Raytheon Technologies will not be able to accelerate the production of Stinger anti-aircraft missiles before 2023, due to a lack of available parts, the defense company’s chief warned on Tuesday.
Western countries have been sending Ukraine thousands of the surface-to-air missiles and their shoulder-mounted launchers, which are effective against helicopters and low-flying planes.
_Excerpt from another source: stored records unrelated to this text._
DFT results

| formula | case | functional | remark | result |
|---|---|---|---|---|
| methylated a-SiO2 (SiOCH model) with 2.8 Si-CH3 and 1.4 OH per nm² | reaction O-H* + PCl3 → O-PCl2* + HCl, 1.45 nm² cell | ωB97M-V//r2SCAN+rVV10 | r2SCAN+rVV10 missed its lab check on barriers; one patch of a glass that a learned potential made; the slab may have a lower form | surface reaction barrier starting from the adsorbed state 1.59 eV; energy of the transition state with respect to the separated reactants 1.01 eV |
| clean Si(001)-2×1, with its top three layers of Ge | reaction AsH3(g) → AsH2* + H* (dissociative adsorption) at the two atoms of one dimer (bare Ge and bare Ge), 2.36 nm² cell | RPBE//r2SCAN+rVV10 | r2SCAN+rVV10 missed its lab check on barriers | barrier height referenced to the adsorbed state 0.78 eV; ETS − E(separated reactants) 0.61 eV; reverse activation barrier Ea(rev) 1.54 eV |
| Si(111) covered by 1 ML Cl (one per top Si atom) | etch step F(g) → F (on its neighbour Si), with the surface's Si-Si parted (the first reaction of F• near the Si-Si back bond of (*Si)2SiCl2; once the site has reacted with 1 Cl2), 1.15 nm² cell | rev-vdW-DF2//r2SCAN+rVV10 | r2SCAN+rVV10 missed its lab check on barriers; a barrierless path may exist; an adsorbed atom starts beneath the surface; another bond may react more easily; includes the strain of a crowded layer; its electronic state is in doubt; semilocal DFT tends to lower or remove radicals' barriers; the etchant has already bound at the start; the saddle may be that of another motion | energy barrier from the start of the reaction path 0.50 eV; ETS − E_separated reactants -2.70 eV |
| (0001) surface of β-Si3N4 covered by 6.0 NH2 and 6.0 NH per nm² | reaction N-SiCl3* + N2H4 → N-SiCl2(NHNH2)* + HCl (co-reactant's ligand exchange; following N-H* + SiCl4 → N-SiCl3* + HCl; the grafted Si is bonded to one NH of the surface), 1.50 nm² cell | RPBE//r2SCAN+rVV10 | r2SCAN+rVV10 missed its lab check on barriers | barrier height referenced to the adsorbed state 0.61 eV; ETS − E(separated reactants) 0.75 eV |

First-principles data

r2SCAN predicts that the (010) surface of Bi2Ga4O9 in Pbam has a γ_surf of 0.7 J/m².
r2SCAN gives pyrite-type NiSe2 in Pa-3 a mean atomic volume of 18 A^3/atom. Experiment gives NiSe2 (Pa-3) a volume of 17.65 Å³/atom (diffraction).
HSE06 gives spinel CdRh₂O₄ a calculated smallest direct gap of 2.75 eV and a calculated band gap including spin-orbit coupling of 2.76 eV.
HSE06 gives the gadolinium copper oxide Gd₃CuO₆ in P1̄ (temperature: 300) (remark: without scattering by spins) a lattice contribution to the thermal conductivity at 300 K, maximum over all directions (Boltzmann transport, HSE06) of 4.13 W m⁻¹ K⁻¹, a HSE06-BTE average κ_lat at 300 K with no isotope scattering of 3.61 W m⁻¹ K⁻¹, a κ_lat (a axis, 300 K, HSE06 BTE) of 4.04 W m⁻¹ K⁻¹, a bb component of the lattice thermal conductivity tensor at 300 K (BTE with HSE06 force constants) of 3.67 W m⁻¹ K⁻¹ and a lattice part of the thermal conductivity parallel to c at 300 K (Boltzmann transport theory, HSE06 hybrid DFT) of 2.99 W m⁻¹ K⁻¹.
r2SCAN's bands fitted to HSE06's (with spin-orbit coupling) gives the gallium aluminum antimonide GaAlSb₂ in I4̄2d (temperature: 900, bands: hse06, carriers: electrons, doping: 19) an E_g used (HSE06+SOC) of 1.20 eV.
r2SCAN+U+rVV10 gives ZnMnCl4 in R-3m a shear modulus of elasticity of 13 GPa and a modulus of elasticity of 33 GPa.
r2SCAN gives Cu2GeTe2Se in Cmc21 a bulk modulus of 58 GPa.
r2SCAN+U gives In3MoO7 in P21 (remark: without LO-TO splitting) an ω_max(Γ) of 894 cm^-1.
HSE06, on the structure from r2SCANh, of the electrons alone, at long wavelengths gives the lutetium molybdenum oxide LuMoO₄ in P1̄ an index of refraction calculated with HSE06 of 2.212 and a birefringence Δn calculated with HSE06 of 0.452.
r2SCAN predicts that the praseodymium scandium germanide PrScGe in I4/mmm has an average interband ε_2 from 800 to 2500 nm of 16.4, a mean absorption cross section per unit volume of a small sphere in water at wavelengths from 700 to 1350 nm of 4.4 μm² per μm³ and a mean absorption cross section per unit volume of a small sphere in water at wavelengths from 400 to 700 nm of 15.9 μm² per μm³.
r2SCAN gives BeHgSi2Sb4 in I-4 a D_calc of 5.73 g/cm^3, an energy above the lowest-energy combination of other phases of 96 meV per atom and an E_coh per atom of 2.88 eV atom⁻¹.
r2SCAN+U predicts that NiGe(BO3)2 in R-3 has a MFP above which phonons contribute half of κ_L at 300 K from the Boltzmann transport equation with r²SCAN+U of 57.9 nm and a Γ_4ph/Γ_total of heat-carrying phonons at 300 K (r2SCAN+U, BTE) of 3.0 %.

Washington has promised 1,400.
But stocks have dwindled and replenishing them will take time.
Raytheon had stopped manufacturing the missile prior to a $340 million order placed last summer by the Pentagon on behalf of an international client.
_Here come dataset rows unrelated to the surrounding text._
DFT results

OV⁰ in 3C-SiC at (0, 0, −2)% strain / r2SCAN with broken-symmetry determinants / E(S=0) − E(S=1): 0.19 eV
3C-SiC:NV⁻ with one back C at an applied strain of (−1, −0.8, +0.5)% / r2SCAN with broken-symmetry determinants / E(S=0) − E(S=1): 0.12 eV
negatively charged NV center in diamond at a strain of (+0.2%, +2%, 0%) / r2SCAN energies of spin-polarised determinants / E(S=0) − E(S=1): 0.27 eV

Calculated properties

DD-PBE0 run on substitutional N at the O site in a-InGaZnO with In:Ga:Zn = 2:1:3, O site, first shell in the undefected cell: 2 Zn at 1.94, 1.97 Å + 2 In at 2.12, 2.27 Å (remark: a learned potential made the glass; not checked against measurements, and a related check on crystals missed; one site in one model) finished: V_O filling energy per ½N2 (charge 0 vacant, -1 occupied, εF at the CBM, negative if energy is released) = 0.45 eV, V_O filling energy per ½N2 (charge +2 vacant, -1 occupied, εF at the CBM, negative if energy is released) = 0.09 eV
DFT (r2SCAN) run on amorphous In-Ga-Zn-O (In:Ga:Zn = 2:3:1), O atom (bonded to 1 In, 1 Ga and 1 Zn; to 1 In, 2 Ga and 1 Zn without the defect; 3.85 Å from the defect) at interstitial H (charge -1; as a hydroxyl; nearest metals Ga at 2.5 Å, Ga at 2.6 Å, Ga at 2.6 Å, In at 2.9 Å and In at 2.9 Å) (remark: not checked against measurements; a learned potential made the glass; it may ionize in a larger cell; metals trap two of the electrons, and in HSE06 such forms are almost never as stable as charge +1; without the cell's charged background, about 0.2 eV higher per unit of positive charge; with the core hole its sign may differ) finished: initial-state ΔBE(O 1s) vs. the O mean in the defect-free film = 0.07 eV, initial-state chemical shift of the O 1s XPS binding energy from the same atom's defect-free value = -0.33 eV
DFT (r2SCAN) run on self-trapped holes (a peroxide at charge +2) in amorphous In-Ga-Zn oxide (In:Ga:Zn = 3:1:2), on atoms within a few Å of an O site at the top of the valence band, originally bonded to Zn at 1.86 Å, Zn at 1.92 Å, Zn at 1.96 Å (remark: a learned potential made the glass; not checked against measurements, and a related check on crystals missed; one site in one model) finished: charge-state transition level (2+/0) under the CBM = 1.16 eV, charge-state transition level (2+/0) referenced to the VBM = 0.01 eV
ωB97M-V//ωB97X-D3(BJ) run on homogeneous gas reaction WOF4 + SiH4 → WH(SiH3O)F4 (addition route) finished: quantum tunnelling correction factor at 100 °C from the Eckart model for the highest transition state = 1.1, quantum tunnelling correction factor at 200 °C from the Eckart model for the highest transition state = 1.1, quantum tunnelling correction factor at 300 °C from the Eckart model for the highest transition state = 1, quantum tunnelling correction factor at 400 °C from the Eckart model for the highest transition state = 1
DFT-PBEsol run on silicon (001) (clean, 2x1 reconstruction), band of the twist of SiH2 bonded to Ge and Si (mixed with the wag of SiH2 bonded to Ge and Si; one mode per cell) at the reacting site after the step Si2H6(g) → Si2H5* + H* (at the two atoms of one dimer (bare Si and bare Ge)), in-plane cell area of 2.4 nm² (remark: the product may have lower forms) finished: ω_harm = 614 cm⁻¹
ωB97M-V//ωB97X-D3(BJ) run on gas-phase EI fragmentation pathway InF(OH) + e⁻ → [InF]⁺ + OH + 2e⁻ (remark: not checked against measurements) finished: thermochemical threshold at 0 K = 11.49 eV
PBE0-D3(BJ)//ωB97X-D3(BJ) run on gaseous AsO2I, name: iododioxoarsenic (remark: not checked against measurements; probably a little low, as the bonds to iodine come out too short) finished: EA_vert = 1.72 eV, vertical detachment energy of the anion = 3.91 eV
rev-vdW-DF2 run on PtSi (platinum silicide) in Pnma, (110) facet, outer planes as cut: Si/Pt/Pt/Si at depths of 0.0/0.5/0.6/1.1 Å, axes: 5.7 × 3.6 × 6.0 Å (remark: not checked against measurements) finished: surface energy per unit area = 1.59 J m⁻²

The defense contractor is in the process of restarting the production line, “But we have a very limited stock of material for Stinger production,” CEO Greg Hayes said during a call with analysts.
The manufacturer has been working with the US Defense Department on the issue but “unfortunately, DoD hasn’t bought a Stinger in about 18 years, and some of the components are no longer commercially available,” he said.
As a result, Raytheon will have to redesign some of the electronics.
The company will “ramp up production” as much as possible this year, but it likely will be 2023 or 2024 before “we actually see orders come in for the larger replenishments, both on Stinger as well as on Javelin, which has also been very successful in theater,” Hayes said.
The Javelin is produced by a joint venture of Lockheed-Martin and Raytheon.
Raytheon lowered its sales forecast for the year because of the sanctions against Russia, which prevent it from selling new products or from providing maintenance services there.
The quarterly results include a charge of around $300 million on its commercial aviation divisions.
But Raytheon expects to see its sales of defense systems increase as countries raise their military budgets and replenish the stockpiles of weapons they have sent to Ukraine “over the next couple of years,” he said.